THE WRECKING CREW is filled with fascinating side observations, such as its note that the movement has always lionized bullies, from Joe McCarthy to Bill O'Reilly, from Jack Abramoff and Tom DeLay to George Allen and Michelle Malkin (whom Frank describes hilariously as "a pundit with the appearance of a Bratz doll but the soul of Chucky"). The book's most effective and outrage-generating section has to be its chapter on the Marianas Island of Saipan. Frank casts Saipan, with all its corruption, nepotism, income inequity, slave labor sweatshops, and local political control exercised in the name of big business as the perfect and ultimate model of the conservative movement ideal, a truly horrific prospect. He also notes, properly, that the morass that is today's Iraq is equally a product of the attempt to force fit these same free market ideals to a foreign country, implemented (so the Bush Administration hoped) by inexperienced, wet-behind-the-ears young idealogues, home-schooled ultra-Christians with college degrees from the likes of Patrick Henry College, Jerry Falwell's Liberty University, and Pat Robertson's Regent University. Saipan and Iraq constituted "laboratories of liberty," modern-day "capitalists' dreams" whose realizations are (or at least should be) shameful American nightmares.

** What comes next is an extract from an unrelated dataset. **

[2.075, 1.34, -7.308], [2.1, 7.272, -7.29], [6.24, 1.333, -7.295], [6.224, 7.322, -7.292], [0.0, 10.478, -5.193], [6.231, 8.88, -5.193], [0.0, 4.557, -5.193], [6.231, 2.96, -5.193], [4.154, 10.478, -5.193], [2.077, 8.88, -5.193], [4.154, 4.557, -5.193], [2.077, 2.96, -5.193], [0.0, 0.0, -3.116], [6.231, 7.283, -3.116], [0.0, 5.92, -3.116], [6.231, 1.363, -3.116], [4.154, 0.0, -3.116], [2.077, 7.283, -3.116], [4.154, 5.92, -3.116], [2.077, 1.363, -3.116], [0.0, 10.478, -1.038], [6.231, 8.88, -1.038], [0.0, 4.557, -1.038], [6.231, 2.96, -1.038], [4.154, 10.478, -1.038], [2.077, 8.88, -1.038], [4.154, 4.557, -1.038], [2.077, 2.96, -1.038], [0.0, 0.0, 1.038], [6.231, 7.283, 1.038], [0.0, 5.92, 1.038], [6.231, 1.363, 1.038], [4.154, 0.0, 1.038], [2.077, 7.283, 1.038], [4.154, 5.92, 1.038], [2.077, 1.363, 1.038], [0.0, 10.478, 3.116], [6.231, 8.88, 3.116], [0.0, 4.557, 3.116], [6.231, 2.96, 3.116], [4.154, 10.478, 3.116], [2.077, 8.88, 3.116], [4.154, 4.557, 3.116], [2.077, 2.96, 3.116], [0.0, 0.0, 5.193], [6.231, 7.283, 5.193], [0.0, 5.92, 5.193], [6.231, 1.363, 5.193], [4.154, 0.0, 5.193], [2.077, 7.283, 5.193], [4.154, 5.92, 5.193], [2.077, 1.363, 5.193], [0.013, 4.389, 7.04], [4.167, 4.46, 7.216], [4.146, 10.516, 7.289], [8.285, 10.552, 7.34], [2.047, 8.919, 7.306], [6.24, 8.903, 7.307], [2.108, 2.854, 7.331], [6.223, 2.832, 7.375], [0.03, 5.888, 8.902], [4.177, 5.98, 9.117], [2.038, 7.243, 9.33], [6.319, 7.234, 9.335], [4.103, 11.752, 9.471], [8.299, 11.626, 9.616], [1.99, 1.69, 9.829], [6.13, 1.429, 9.838], [0.066, 4.015, 10.548], [4.21, 9.618, 10.836], [8.287, 9.687, 11.413], [4.215, 5.721, 11.656], [6.104, 3.704, 11.957], [2.061, 11.489, 11.96], [2.183, 7.819, 12.023], [6.177, 7.821, 12.03], [6.249, 11.501, 12.043], [2.266, 3.87, 12.08], [4.104, 1.713, 12.168], [0.056, 1.775, 12.327], [8.319, 5.779, 12.361], [4.169, 9.663, 13.241], [6.269, 1.799, 14.26], [2.086, 1.805, 14.276], [6.289, 5.701, 14.307], [0.025, 3.752, 14.301], [4.189, 3.757, 14.318], [2.044, 5.732, 14.34], [0.01, 11.667, 14.309], [0.013, 7.698, 14.323], [1.876, 9.689, 14.39], [4.181, 7.42, 14.367], [6.457, 9.684, 14.411], [4.181, 11.881, 14.382], [2.091, 3.762, 16.468], [2.092, 11.672, 16.478], 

"HSE06-D3(BJ)": 3.0, "rev-vdW-DF2": 3.5, "RPBE": 0.4, "ωB97M-V": 2.6}, "spread_in_decades": 1.6}, {"celsius": 600, "log10_per_second": {"r²SCAN+rVV10": 6.9, "CCSD(T) on a cluster": 6.0, "HSE06-D3(BJ)": 6.5, "rev-vdW-DF2": 6.8, "RPBE": 5.0, "ωB97M-V": 6.3}, "spread_in_decades": 0.9}]}]}, "states": {"about": "All of these are r²SCAN+rVV10's, unless a key names another method. An atom's number is its place in the cell, and a bonded neighbour is any atom within about 1.3 times the sum of the covalent radii, which at a saddle can be a mere contact. Energies count from the surface before the step, with any arriving gas far away. An imaginary wavenumber is from DFT's curvature along a direction that the optimiser's model gave, so its size is a lower limit. Stiff vibrations are the harmonic ones above 1300 cm⁻¹, of the atoms around the reacting bonds alone. A slab's gap and edges are those of the whole thin slab at its k-points, surface states and underside included, so they aren't the material's own. Where a molecule has no bound empty level, its LUMO is a state of its box. The dipole is the whole cell's, and is positive where its positive end is on top.", "in_order": [{"state": "the surface before the step", "is": "a minimum", "lengths_Å": {"Si74–O77": 1.61}, "bonded_neighbours_Å": {"Si74": "F100 1.57, F101 1.58, O78 1.59, O77 1.61", "O77": "Si74 1.61, Si69 1.62"}, "bader_charges_e": {"Si74": 3.38, "O77": -1.67}, "gap_eV": {"r²SCAN+rVV10": 6.34, "HSE06-D3(BJ)": 7.43}, "band_edges_from_the_vacuum_eV": {"r²SCAN+rVV10": {"highest_filled": -8.04, "lowest_empty": -1.7}, "HSE06-D3(BJ)": {"highest_filled": -8.97, "lowest_empty": -1.54}}, "dipole_e_Å": -0.29, "angles_deg": {"Si74–O77–Si69": 133}}, {"state": "the arriving gas", "is": "a molecule of HCl", "lengths_Å": {"Cl103–H104": 1.28}, "stiff_vibrations_per_cm": [2973], "bonded_neighbours_Å":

There is little good news in THE WRECKING CREW.

Author Frank shows that our national government has been hollowed out under Republican conservative control, savaged into an ineffectual husk. Furthermore, he illustrates clearly that this was no mistake, that it is part of a deliberate process not just to privatize government and eradicate government regulation but to make these changes permanent by destroying the liberal left (and with it, of course, the Democratic Party). Frank demonstrates well that present day politics has truly become, to invert von Clausiwitz's famous maxim, "a continuation of war by other means." Regrettably, one side of the battle continues to play the game as politics, as elections won or lost and citizens swayed or not, while the other side approaches it as an act of war, a no-holds-barred contest in which the only goal is the complete and utter destruction of the other side.

THE WRECKING CREW is compelling and informative even as it paints a bleak picture of an America being driven rightward and increasingly toward the excesses and inequities of the pre-New Deal era. We all know how that era ended in October, 1929.